Solved

# N - Way Merge

Posted on 2001-06-11
Medium Priority
1,205 Views
Hi All,
I want to merge a set of files efficiently. The files
that I am going to merge are large in size ( > 2 MB) and
are ASCII files.
Now the problem is that I need to develop an algorithm
by which merging takes place efficiently in such a way
that each file is read only once. Once I open a file, it
should be read only once .
I have been suggested to use an n-way merge technique
by which all the files are opened simultaneously, the
first line is read, compared lexicographically and then
written to the new file. Then the second file is read,
and the process is repeated and so on till the end of all
the files are reached.
But this technique seems to take a lot of time. I want
the algorithm to merge and sort with a complexity of o(n).
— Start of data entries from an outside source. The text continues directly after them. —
Calculated properties

[GGA-PBEsol] HfZn3Ga3 (space group R-3m, no. 166): bulk elastic modulus = 89 GPa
Simulation summary

[r2SCAN] Y6In2O in Fm-3m: B_0 = 65 GPa
[rVV10] Zn4Pt5Fe in P4/mmm: orbital moment m_orb of the most strongly magnetic element = 0.085 Bohr magnetons, Poisson's ratio (Voigt–Reuss–Hill average) = 0.337, longitudinal acoustic velocity (polycrystalline average) = 4.195 km s⁻¹, polycrystalline shear wave velocity = 2.082 km s⁻¹, elastic Debye temperature θ_D = 283.1 K
[rev-vdW-DF2] GaAgP2Se6 in P-31c, -1% (0001) biaxial strain: cell volume per atom = 23 Å^3/atom [experiment: unstrained GaAgP2Se6 (P-31c): volume = 23.44 Å³/atom (diffraction)]
[HISS] YI3 (yttrium triiodide) in P63/m: calculated electronic band gap = 3.6 eV
[r2SCAN] PdF3 (palladium(II) hexafluoropalladate(IV)) in R-3c, +2.4% (10-10) biaxial strain: density of states within about 0.2 eV of the Fermi energy = 0.559 states/eV per atom, energy relative to the unstrained structure = 2.798 meV/atom, average in-plane stress (tensile positive) = 1.887 GPa
[HSE06] K2MoOCl5 (potassium pentachlorooxomolybdate(V)) in I4mm: density = 2.518 g/cc, average nearest-neighbor distance ⟨d_NN⟩ = 2.482 Å, lattice constant a = 7.106 Å, unit-cell edge length c = 9.597 Å, average K-site bond length (12 nearest neighbors) = 3.509 Å
[DSH] rhombohedral perovskite potassium metaniobate: calculated electronic band gap = 4.9 eV
[r2SCAN] Ru2Cu3PtAl6 in P4/mmm: cell volume per atom = 13 Å^3/atom
[PET-MAD-S 1.6 (machine-learned potential)] Ga4In3BSb8 in P3m1, uniaxial strain ε = +2.4% along [11-20]: cell volume per atom = 30 Å^3/atom
[r2SCAN] Al4Ni2PtCo in I4mm (remark: without LO-TO splitting): highest phonon wavenumber at q = 0 (without LO–TO splitting) = 370 cm-1
[PBEsol] LiGaTe2 (lithium gallium ditelluride) in I4/mcm (remark: without LO-TO splitting): highest phonon wavenumber at q = 0 (without LO–TO splitting) = 232 cm-1 [experiment: LiGaTe2 (I-42d): highest zone-centre phonon = 340 cm⁻¹ (Raman and infrared spectra)]
[SevenNet-0 (machine-learned potential)] AgNaTa2O6 in Amm2: cell volume per atom = 13 Å^3/atom
[v2-sregTM] CsCl-type RuTi, +1.5% axial strain along [111] at fixed cross-section: density of states within about 0.2 eV of the Fermi energy = 0.244 states/eV per atom, Fermi velocity averaged over the Fermi surface = 7.040 10⁵ m/s
[vdW-DF-cx] hexagonal barium titanium selenide, uniaxial strain ε = -2% along [0001] (remark: doubtful): density of states within about 0.2 eV of the Fermi energy = 0.405 states/eV per atom
[HSE06] AgScBaSe3 in P21/m, (001) plane strained biaxially by +1.6%, remaining dimensions unchanged: calculated electronic band gap = 1.6 eV
[HSEsol] AlMo5 in Cmmm, +1.5% biaxial strain in the (010) plane, other dimensions held: calculated electronic band gap = 0.0 eV
[PET-OMat-S (machine-learned potential)] Cu2ZnSiSSe3 in Cm: lowest ω_opt(Γ) (< 0 if imaginary) = 63.53 cm-1
[HSE06] CdBe2S2Se in R3m: calculated electronic band gap = 2.0 eV
[HSE06] Mg2SnO4 (magnesium orthostannate) in C2/m: cell volume per atom = 12 Å^3/atom
[rev-vdW-DF2] Nb2Re2S5Te3 in P3m1: density of states within about 0.4 eV of the Fermi energy = 0.740 states/eV per atom
[r2SCAN+D3(BJ)] C23H11F5Se2S2 in P-1: lowest ω_opt(Γ) (< 0 if imaginary) = 35.30 cm-1
[LDA] ZnCoRhTi in F-43m: density of states within about 0.2 eV of the Fermi energy = 0.210 states/eV per atom, Fermi velocity averaged over the Fermi surface = 3.678 10⁵ m/s
[PBEsol] TiO2 (titanium(IV) oxide) in P41212: density = 1.827 g/cc, average nearest-neighbor distance ⟨d_NN⟩ = 1.806 Å, lattice constant a = 5.900 Å, unit-cell edge length c = 8.343 Å, average Ti-site bond length (4 nearest neighbors) = 1.807 Å [experiment: TiO2 (rutile, P42/mnm): density = 4.2 g/cm³ (specific gravity)]
[vdW-DF-cx] B2Al3N3P2 in R3m: density of states within about 0.2 eV of the Fermi energy = 0.111 states/eV per atom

First-principles data

Compound & System & Functional & Remark & E_ads (negative for stable adsorption) [eV] \\
\hline
NEtMe2 adsorbed on α-cristobalite SiO2(101) with 4.9 single silanols per nm² & coverage 0.61 per nm², intact & r2SCAN+rVV10 & this method missed its lab check & -0.96 \\
NO adsorbed on Si(100)-(2×1), with one OH and one H on each dimer, and every OH on the same side of the row & coverage 0.85 per nm², intact & rev-vdW-DF2//r2SCAN+rVV10 & not checked against measurements; at best metastable, as a reacted form is lower in r2SCAN+rVV10 & -0.23 \\
PEt3 adsorbed on hydroxylated α-Al2O3(0001), with 15.3 bridging OH per nm² & coverage 0.73 per nm², intact & r2SCAN+rVV10 & not checked against measurements & -0.77 \\
Mo(NtBu)2(NMe2)2 adsorbed on amorphous HfO2 with 6.7 OH per nm² & coverage 0.42 per nm², intact & rev-vdW-DF2//r2SCAN+rVV10 & not checked against measurements; one small patch, and a learned potential made the glass; at best metastable, as a reacted form is lower in r2SCAN+rVV10 & -1.23 \\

Computed values

| Crystal | Symmetry | Method | Result |
|---|---|---|---|
| KBa7Bi2SbTe3 | P1 | r²SCAN+rVV10 | shear elastic modulus 17 GPa; Young modulus 43 GPa |
| V$_4$ZnSb$_2$ | I4/mcm, #140 | r²SCAN+rVV10 | net magnetization 0.00 μB per atom |
| NiSnO$_3$ | R32, #155 | DFT-HSE06 | site magnetic moment (max.) 1.71 μB; magnetic polarization J 0.00 T; E(lowest non-FM order) − E(FM) -2 meV per magnetic atom |
| MgTiN$_2$ | Fd$\bar{3}$m, #227 | DFT-r2SCAN | net magnetization 0.00 μB per atom |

{"compound": "an isolated pair of neutral S and Cu atoms", "system": "lowest electronic state found, relative to the separate atoms", "method": "scalar-relativistic r²SCAN", "remark": "not checked against measurements", "potential energy of interaction with the atoms 0.5 Å apart [eV]": 891.3, "potential energy of interaction with the atoms 0.6 Å apart [eV]": 504.7, "potential energy of interaction with the atoms 0.7 Å apart [eV]": 277.4, "potential energy of interaction with the atoms 0.8 Å apart [eV]": 156.7, "potential energy of interaction with the atoms 0.9 Å apart [eV]": 92.42, "potential energy of interaction with the atoms 1 Å apart [eV]": 56.55}
{"compound": "isolated neutral Ne–Ta atom pair", "system": "lowest-energy state found, with respect to the isolated atoms", "method": "scalar-relativistic ωB97M-V", "remark": "not checked against measurements; lacks spin-orbit coupling, which matters here", "potential energy of interaction with the atoms 1.4 Å apart [eV]": 13.62, "potential energy of interaction with the atoms 1.5 Å apart [eV]": 8.796, "potential energy of interaction with the atoms 1.6 Å apart [eV]": 5.754, "potential energy of interaction with the atoms 1.8 Å apart [eV]": 2.512, "potential energy of interaction with the atoms 2 Å apart [eV]": 1.164, "potential energy of interaction with the atoms 2.2 Å apart [eV]": 0.614}
{"compound": "an isolated pair of neutral C and Na atoms", "system": "lowest electronic state found, relative to the separate atoms", "method": "scalar-relativistic CCSD(T)", "remark": "not checked against measurements", "potential energy of interaction with the atoms 0.3 Å apart [eV]": 741.0, "potential energy of interaction with the atoms 0.35 Å apart [eV]": 525.4, "potential energy of interaction with the atoms 0.4 Å apart [eV]": 376.3, "potential energy of interaction with the atoms 0.45 Å apart [eV]": 272.6, "potential energy of interaction with the atoms 0.5 Å apart [eV]": 199.9, "potential energy of interaction with the atoms 0.6 Å apart [eV]": 111.9}
{"compound": "isolated neutral H–Mg atom pair", "system": "lowest-energy state found, with respect to the isolated atoms", "method": "scalar-relativistic PBE0", "remark": "not checked against measurements", "potential energy of interaction with the atoms 0.25 Å apart [eV]": 199.6, "potential energy of interaction with the atoms 0.3 Å apart [eV]": 134.9, "potential energy of interaction with the atoms 0.35 Å apart [eV]": 95.95, "potential energy of interaction with the atoms 0.4 Å apart [eV]": 71.33, "potential energy of interaction with the atoms 0.45 Å apart [eV]": 55.05, "potential energy of interaction with the atoms 0.5 Å apart [eV]": 43.74}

Can any body suggest me a better technique ?
With some sample code if possible !
Thanks
Ace

0
Question by:aceventura
• 10
• 7

LVL 2

Expert Comment

ID: 6177735
I think your proposition was correct, and most efficient;
Make a list (or an array if you have a fixed or a maximum number of files) of structs that contain a file pointer and a line buffer. - Something like

struct line_post {
FILE *f;
char line[256]; /* or some other maximum line length */
int finnished; /* flag to indicate end of file */
/* struct line_post *next; if a list is required */
} line_array[MAX_FILES];

Assign each file pointer a corresponding file:
for (i = 0; i < files; i++)
if ((line_array[i].f = fopen(file[i], "r")) == NULL)
error();
... or something alike.

Read one line from each file (with fgets). Write the lexically smallest (or biggest) line to the ouput file, and read a new line into the appropriate line buffer. On end-of-file, (fgets returns NULL) set the flag finnished to exclude it in the future. You can also increase a counter, and compare it to the number of files to indicate that everything is read.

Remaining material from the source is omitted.